About Build Back Better World Initiative
- The Build Back Better World Initiative initiative is designed to counter China’s strategic influence by providing an alternative to the Belt and Road Initiative for the infrastructural development of the low and middle income countries.
- Led by the United States, the G7 countries will provide around $40 trillion to the developing countries by 2035 under the plan.
- The B3W blueprint envisages actions in four key areas: climate, health and health security, digital technology, and gender equity and equality.
- However, additional details as to what the plan entails and what is the funding that developing countries can count on were not immediately available.
- The new infrastructure plan is recognition of the growing challenge mounted by Beijing’s Belt and Road Initiative, a mammoth infrastructure project, with the most ambitious being the China-Pakistan Economic Corridor (CPEC), linking China’s Xinjiang province with the Arabian Sea.
- B3W will be global in scope, from Latin America and the Caribbean to Africa to the Indo-Pacific. Different G7 partners will have different geographic orientations, but the sum of the initiative will cover low- and middle-income countries across the world.
- As a lead partner in B3W, the United States will seek to mobilize the full potential of our development finance tools, including the Development Finance Corporation, USAID, EXIM, the Millennium Challenge Corporation, and the U.S. Trade and Development Agency, and complementary bodies such as the Transaction Advisory Fund.
- Guiding principles of Build Back Better World Initiative:
- Values-Driven
- Good Governance and Strong Standards
- Climate-Friendly
- Strong Strategic Partnerships
- Mobilize Private Capital Through Development Finance
- Enhancing the Impact of Multilateral Public Finance
Back to Basics
Group of Seven (G7)
- It is an intergovernmental organisation that was formed in 1975.
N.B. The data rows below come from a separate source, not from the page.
| compound | space group | case | theory | remark | result | measured |
|---|---|---|---|---|---|---|
| CuInO2 | P3m1 | +3% uniaxial strain along [0001], other dimensions held | PET-OMAD-S (machine-learned potential) | - | strain energy 4.231 meV per atom; uniaxial stress (tension positive) 3.184 GPa | - |
| RhCu | #187 | (0001) plane strained biaxially by -2% | PBEsol | - | a-axis length 2.571 Å; cell parameter along the c axis 4.325 Å; crystallographic density Dx 11.16 g/cm3; avg. NN distance rNN 2.571 Å; shortest bond length from Rh to its first coordination sphere 2.571 Å; maximum first-shell bond length around rhodium 2.623 Å | - |
| LuYNi2In | Amm2 | +3% biaxial strain in the (100) plane | PBE | - | density of states within about 0.2 eV of the Fermi energy 0.557 states/eV per atom | - |
| aluminum nitride | #216 | (111) plane strained biaxially by +1% | MACE-MPA-0+D3(BJ) (machine-learned potential) | - | wavenumber of the lowest-lying optical phonon at the Brillouin zone centre (negative if imaginary) 617.7 cm^-1 | - |
| La2ScFeO6 | #148 | P = 20 GPa | r2SCAN | - | maximum site-projected spin moment 4.056 μB | - |
| ZnRh | Pm-3m | - | PET-OMat-S (machine-learned potential) | without LO-TO splitting | highest phonon wavenumber at q = 0 (without LO–TO splitting) 216 cm^-1 | - |
| SrMgHfZrO6 | Pmm2 | at 2 GPa | PET-MAD-S 1.6 (machine-learned potential) | - | average volume per atom 14.0 Å^3/atom | - |
| alpha-tungsten trioxide | #129 | ε_biax = -3% in the (001) plane, all other strains zero | GW (G0W0 from PBE) | - | calculated band gap 1.25 eV | unstrained WO3 (phase not stated): band gap = 2.7 eV (indirect, approximate) |
| rock-salt TiN | Fm-3m | +1.5% biaxial strain in the (001) plane | PBE | - | density of states within about 0.2 eV of the Fermi energy 0.440 states/eV per atom; ⟨vF⟩ 6.827 10⁵ m/s; strain energy 8.438 meV per atom; avg. in-plane stress (+ = tension) 9.107 GPa | - |
| ordered AlTe0.25Se0.25S0.5 | #156 | P = 6 GPa | PET-OMAD-S+D3(BJ) (machine-learned potential) | - | wavenumber of the lowest-lying optical phonon at the Brillouin zone centre (negative if imaginary) 31.97 cm^-1 | - |
| L12 ScGa3 | #221 | - | SevenNet-l3i5 (machine-learned potential) | - | wavenumber of the lowest-lying optical phonon at the Brillouin zone centre (negative if imaginary) 102.1 cm^-1 | - |
| Sr2CaGa3Si3H3 | #146 | - | PBEsol | - | bulk modulus B 57 GPa | - |
| normal spinel Zn2SnO4 | Fd-3m | - | LDA | doubtful: it includes the strain energy of another functional's geometry | heat of formation -1.62 eV/atom | - |
| Al6P3As2Sb | #156 | - | GFN1-xTB (tight binding) | without LO-TO splitting | highest phonon wavenumber at q = 0 (without LO–TO splitting) 462 cm^-1 | - |
| Na6S5O | #143 | +2% uniaxial strain parallel to [1-100] | PBEsol | - | average lateral strain -0.539 % | - |
| InScO3 | #194 | - | PBE | - | c33 235.7 GPa; c44 61.75 GPa; Poisson's ratio (Hill) 0.329; polycrystalline longitudinal elastic wave velocity vl 6.635 km s⁻¹; polycrystalline transverse sound velocity 3.348 km s⁻¹; θD from elastic constants 472.4 K | - |
| Ba3SrTa2O9 | #164 | (11-20) plane strained biaxially by -0.8% | PBEsol | doubtful | hole effective mass (harmonic mean over directions) 1.608 mₑ | - |
| Rb2ScAgCl6 | #123 | - | HSEsol | - | calculated band gap 3.14 eV | - |
| Al5BSb6 | #156 | - | PBEsol | - | c44 23.92 GPa; Poisson's ratio (Hill) 0.280; empirically estimated Vickers hardness 4.446 GPa; polycrystalline longitudinal elastic wave velocity vl 4.669 km s⁻¹; polycrystalline transverse sound velocity 2.581 km s⁻¹; θD from elastic constants 283.9 K | - |
| BaPd2Sb2 | P4/mmm | - | rev-vdW-DF2 | - | calculated band gap 0.00 eV | - |
| Pt7PdGeSi7 | #6 | (001) plane strained biaxially by +3% | r2SCAN | - | density of states within about 0.4 eV of the Fermi energy 0.245 states/eV per atom; strain energy 20.93 meV per atom; avg. in-plane stress (+ = tension) 6.845 GPa | - |
| TiSiS4 | P2 | - | PBE | - | crystallographic density Dx 1.794 g/cm3; avg. NN distance rNN 2.166 Å; a-axis length 6.742 Å; b 7.363 Å; cell parameter along the c axis 11.43 Å; interaxial angle β in the conventional cell 91.32 degrees | - |
| Y3Sc3InN7 | #160 | -1.5% uniaxial strain parallel to [0001] | PBE | - | electron band mass 0.34 mₑ | - |
| BiRuO3 | #161 | ε_biax = +3% in the (0001) plane, all other strains zero | MACE-MPA-0 (machine-learned potential) | - | strain energy 23.22 meV per atom; avg. in-plane stress (+ = tension) 8.995 GPa | - |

- The bloc meets annually to discuss issues of common interest like global economic governance, international security and energy policy.
- The G7 countries are the UK, Canada, France, Germany, Italy, Japan and the US.
- All the G7 countries and India are a part of G20.
- The G7 does not have a formal constitution or a fixed headquarters. The decisions taken by leaders during annual summits are non-binding.